A good analytical tool first runs a sensing phase where relevant material from the vast social web is identified, an extraction phase in which data is fetched from various Social Media channels and stored in a central, usually a Hadoop based, repository. Data refinement and enrichment is the next phase. Finally, an extract is designed specifically for meeting the analytics needs of the client. Once setup, the extraction, transformation and loading phases run continuously (generally realtime), giving enterprises access to business insights from social media data. Single View of Customer (Customer Master) is enhanced upon by Social Segments and individual preferences for campaign launches and personalized services for business growth and operational efficiency & effectiveness.
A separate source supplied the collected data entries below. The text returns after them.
RbBrCl2 (space group R-3m) by DFT-LDA (remark: without LO-TO splitting) → highest-frequency Γ mode without LO–TO splitting 285 cm-1
zircon-type hafnium silicate by r²SCAN (remark: without LO-TO splitting) → highest-frequency Γ mode without LO–TO splitting 1032 cm-1; vs observed: highest zone-centre phonon 1022 cm⁻¹ (powder, Raman spectroscopy)
AgAl7 (space group P2/m) by EAM (force field) (remark: without LO-TO splitting) → highest-frequency Γ mode without LO–TO splitting 298 cm-1
Ga2Se2Te (space group I4_1md), -1% strain applied along the [001] axis by r²SCAN (remark: without LO-TO splitting) → highest-frequency Γ mode without LO–TO splitting 286 cm-1
AgHg2InSe4 (space group I-42m), biaxially strained by -3% in the (001) plane, cell otherwise fixed by PET-MAD-S 1.6 (machine-learned potential) (remark: without LO-TO splitting) → highest-frequency Γ mode without LO–TO splitting 215 cm-1
Ir3Ga2Al (space group P4/mmm) by optB88-vdW (remark: without LO-TO splitting) → highest-frequency Γ mode without LO–TO splitting 360 cm-1
SrVF6 (space group R-3m) by HSE (remark: doubtful: the cells may differ in a second way, such as a distortion that only some of them made, so their differences needn't come from the stated change; without LO-TO splitting) → highest-frequency Γ mode without LO–TO splitting 644 cm-1
KCdSbCl6 (space group P312), -2% biaxial strain in the (0001) plane by HSE (remark: without LO-TO splitting) → highest-frequency Γ mode without LO–TO splitting 253 cm-1
Sb4Se3 (space group R-3m), -2% uniaxial strain along [1-100] by optPBE-vdW (remark: without LO-TO splitting) → highest-frequency Γ mode without LO–TO splitting 189 cm-1
RhCu2In (space group P4/mmm), +2.4% strain applied along the [001] axis by SevenNet-l3i5 (machine-learned potential) (remark: without LO-TO splitting) → highest-frequency Γ mode without LO–TO splitting 198 cm-1
Sn4GeS4Se6 (space group P3m1) by r2SCAN+D3(BJ) (remark: without LO-TO splitting) → highest-frequency Γ mode without LO–TO splitting 338 cm-1
SrPdAs (space group P63/mmc), on the lattice of SrPdP by HSE (remark: without LO-TO splitting) → highest-frequency Γ mode without LO–TO splitting 281 cm-1
silicon phosphide (space group C2/m) by PET-MAD-S 1.6+D3(BJ) (machine-learned potential) (remark: without LO-TO splitting) → highest-frequency Γ mode without LO–TO splitting 526 cm-1; vs observed: SiP (Cmc21): highest zone-centre phonon 554 cm⁻¹ (polarised Raman)
6H-silicon carbide (space group P6_3mc) by GFN1-xTB (tight binding) (remark: without LO-TO splitting) → highest-frequency Γ mode without LO–TO splitting 773 cm-1; vs observed: SiC (3-layer polytype, F-43m): highest zone-centre phonon 795 cm⁻¹ (Raman)
magnesium metaborate (space group Cccm) by SevenNet-l3i5 (machine-learned potential) (remark: without LO-TO splitting) → highest-frequency Γ mode without LO–TO splitting 1163 cm-1
Cs2AgRhH6 (space group P-3m1) by WC (remark: without LO-TO splitting) → highest-frequency Γ mode without LO–TO splitting 1818 cm-1
In4AsSb3 (space group Pmm2), +2% biaxial strain in the (001) plane by DFT-LDA (remark: doubtful: differences from other cells or methods may come from unequal k-meshes, smearings or other settings; without LO-TO splitting) → highest-frequency Γ mode without LO–TO splitting 204 cm-1
Sr2Ru2NiIrAs4 (space group C222) by PET-OMat-S (machine-learned potential) (remark: without LO-TO splitting) → highest-frequency Γ mode without LO–TO splitting 262 cm-1
palladium dioxide (space group P-3m1) by rVV10 (remark: doubtful: it relaxed to a cell whose proportions differ from the given one's by over 8%; without LO-TO splitting) → highest-frequency Γ mode without LO–TO splitting 546 cm-1
HgAlSBr (space group P3m1), in the unit cell of HgAlSCl by DFT-LDA (remark: without LO-TO splitting) → highest-frequency Γ mode without LO–TO splitting 523 cm-1
Ca2AgSi (space group Fm-3m) by DFT-LDA (remark: without LO-TO splitting) → highest-frequency Γ mode without LO–TO splitting 230 cm-1
Y2ZrP3 (space group I4/mmm), +0.5% (001) biaxial strain by r²SCAN (remark: without LO-TO splitting) → highest-frequency Γ mode without LO–TO splitting 336 cm-1
Cu2GeTe3 (space group Imm2), -0.75% uniaxial strain along [001] by GGA-PBEsol (remark: without LO-TO splitting) → highest-frequency Γ mode without LO–TO splitting 217 cm-1
TiPb (space group Cmcm) by PET-MAD-S 1.6 (machine-learned potential) (remark: without LO-TO splitting) → highest-frequency Γ mode without LO–TO splitting 229 cm-1
TlLaSTe (space group R3m) by r²SCAN (remark: without LO-TO splitting) → highest-frequency Γ mode without LO–TO splitting 190 cm-1
Sn4S2SeTe (space group P4mm) by SevenNet-0 (machine-learned potential) (remark: without LO-TO splitting) → highest-frequency Γ mode without LO–TO splitting 207 cm-1
K2CaH3F (space group Immm), -0.5% (001) biaxial strain by GGA-PBEsol (remark: without LO-TO splitting) → highest-frequency Γ mode without LO–TO splitting 1301 cm-1
InGa3Se4Te2 (space group Cm) by r²SCAN (remark: without LO-TO splitting) → highest-frequency Γ mode without LO–TO splitting 280 cm-1
NbVB8 (space group C2/m) by r²SCAN (remark: without LO-TO splitting) → highest-frequency Γ mode without LO–TO splitting 884 cm-1
TaIr5Al4 (space group P4/mmm) by GGA-PBEsol (remark: without LO-TO splitting) → highest-frequency Γ mode without LO–TO splitting 450 cm-1
La3Hg2 (space group I4/mmm) by HSE (remark: without LO-TO splitting) → highest-frequency Γ mode without LO–TO splitting 94 cm-1
Zn2SeS (space group R3m) by GGA-PBEsol (remark: without LO-TO splitting) → highest-frequency Γ mode without LO–TO splitting 245 cm-1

First-principles data

## Au3CsO2 [P-3m1]
DFT-PBE results
remark: doubtful
calculated smallest valence-to-conduction band gap at the same k-point: 1.998 eV

## BiGaO6Sc2 [Cm]
HSEsol results
calculated energy gap: 3.10 eV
product (broken bond) is 0.66, its length of the newly formed Hf–Si bond in the product is 2.64 Å, its Mayer bond order of the new Hf-Si bond in the product is 0.84, its length of the newly formed Si–I bond in the product is 2.69 Å and its Mayer bond order of the new Si-I bond in the product is 0.60.
We ran harmonic transition-state theory on rev-vdW-DF2 on the surface reaction Al(CH₂CHCH₂)(C₂H₅)₂_ads → Al(CH₂CHCH₂)(C₂H₅)_ads + C₂H₅_ads at the Al/Co-terminated (110) surface of CoAl (remark: this method missed its lab check on barriers; close to its periodic image, so may depend on the cell's size; the barrier may be far too high, as the path may not begin at the reactant's lowest pose; the path may not begin at the reactant's pose) and found that its log10 of the reverse rate constant in s⁻¹ at 300 °C, per site at unit coverages is 5.8 and its reactive sticking coefficient at 300 °C (log10) is 0.0.
We ran rev-vdW-DF2 on solid Cu(C7H10)(C5F7O2) (C7H10 has SMILES C=C(C)C#CCC, C5F7O2 has SMILES O=C(C(F)=C([O-])C(F)(F)F)C(F)(F)F) (molecular crystal, space group P21/c, 4 formula units per primitive cell) (remark: this method missed its lab check on differences between like compounds) and found that its ΔZPVE (solid → vapor) is -3.6 kJ mol⁻¹.
We ran DFT-r2SCAN on hydrogen at an interstitial site (Hᵢ) in cubic Mo in No. 229 (lowest-energy site, H coordinated by 4 Mo) and found that its energy quantum of the softest of the three localised hydrogen vibrations with the host held fixed is 133 meV, its H vibrational energy ħω (middle of three modes, frozen host lattice) is 186 meV and its highest vibrational mode energy ħω of H (host atoms fixed) is 186 meV.
We ran HSE06 (partly with r2SCAN force constants) + T-matrix and Boltzmann transport on substitutional cobalt on the aluminum site (Co_{Al}) in α-Al₂O₃ in No. 167 (charge state -1, 3 unpaired electrons, free-carrier scattering neglected, defect concentration 1 × 10²⁰ cm⁻³) (remark: the same calculation in r2SCAN missed its lab check on dopants that give free carriers; the defect's scattering is probably a little low; leaves out scattering by the defect's spin or reorientation) and found that its average inverse phonon lifetime due to defects at 2 THz is 0.26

Implementation of a sound strategy is largely dependent on a strong organizational structure. Effective organizational structures involve creating a social media center of excellence to ensure enduring social media engagement with dedicated resources and controls. The setup has to actively involve the participation of the senior leadership.

Tracking count of followers, level of engagement help gauze performance

The impact of social media strategy can best be understood by tracking analytics. Banks need to track social media conversations for brand mentions, tag-line mentions, and discussions to determine the kind of impact of the marketing activities. This can be done by tracking volumes or count of followers, measuring level of engagement and mining sentiments. Understanding these metrics and identifying one which is in line with the bank's goal is key to analyzing social media data. One of the largest US banks, for instance, measures it in terms of Facebook "likes", but another Canadian large bank scours the social media platform for negative comments. However, social experts value "engagement" more than volume because engagement helps to spread a positive, or negative, brand perception. Engagement is all about liking all that is being put up there. Measuring sentiment - whether or not people are saying positive or negative things about the brand - however, is the trickiest of the three. A host of social media analytics products are available to measure buzz and sentiment and banks need to choose a tool which exactly meets its specific needs.



Analytics help banks assess influence of  its communities


Social analytics enables banks to listen to conversations in different channels of social media, identify key trends and sentiments, assess the influence of various community members, and distil all this unstructured information into actionable insight such as customer sentiments, emerging trends, popular value-added services. Monitoring competition and leveraging negativity related to them is another social strategy that works in a fairly subtle manner. Banks can identify more vocal customers and use them as influencers on other community members. But, banking on social analytics is not an end in itself. Banks need to constantly evaluate the effectiveness of their analytic tools, benchmark the analytics procedure against latest techniques and assess how robust their strategy is in keeping with evolving needs. Participatory Decisioning approaches can help banks launch better performing new products. Individual interest based customized offers lead to faster and higher customer lifetime value. Social Media is a powerful vehicle to listen what a customer wants to say in an unprovoked manner. Willingness to listen and act can be enabled by Social Analytics Strategy and Execution Techniques by leveraging technology solutions and strategy-aligned business processes. Ensuring these will help banks create more innovative ideas to drive competitiveness and improve customer experience.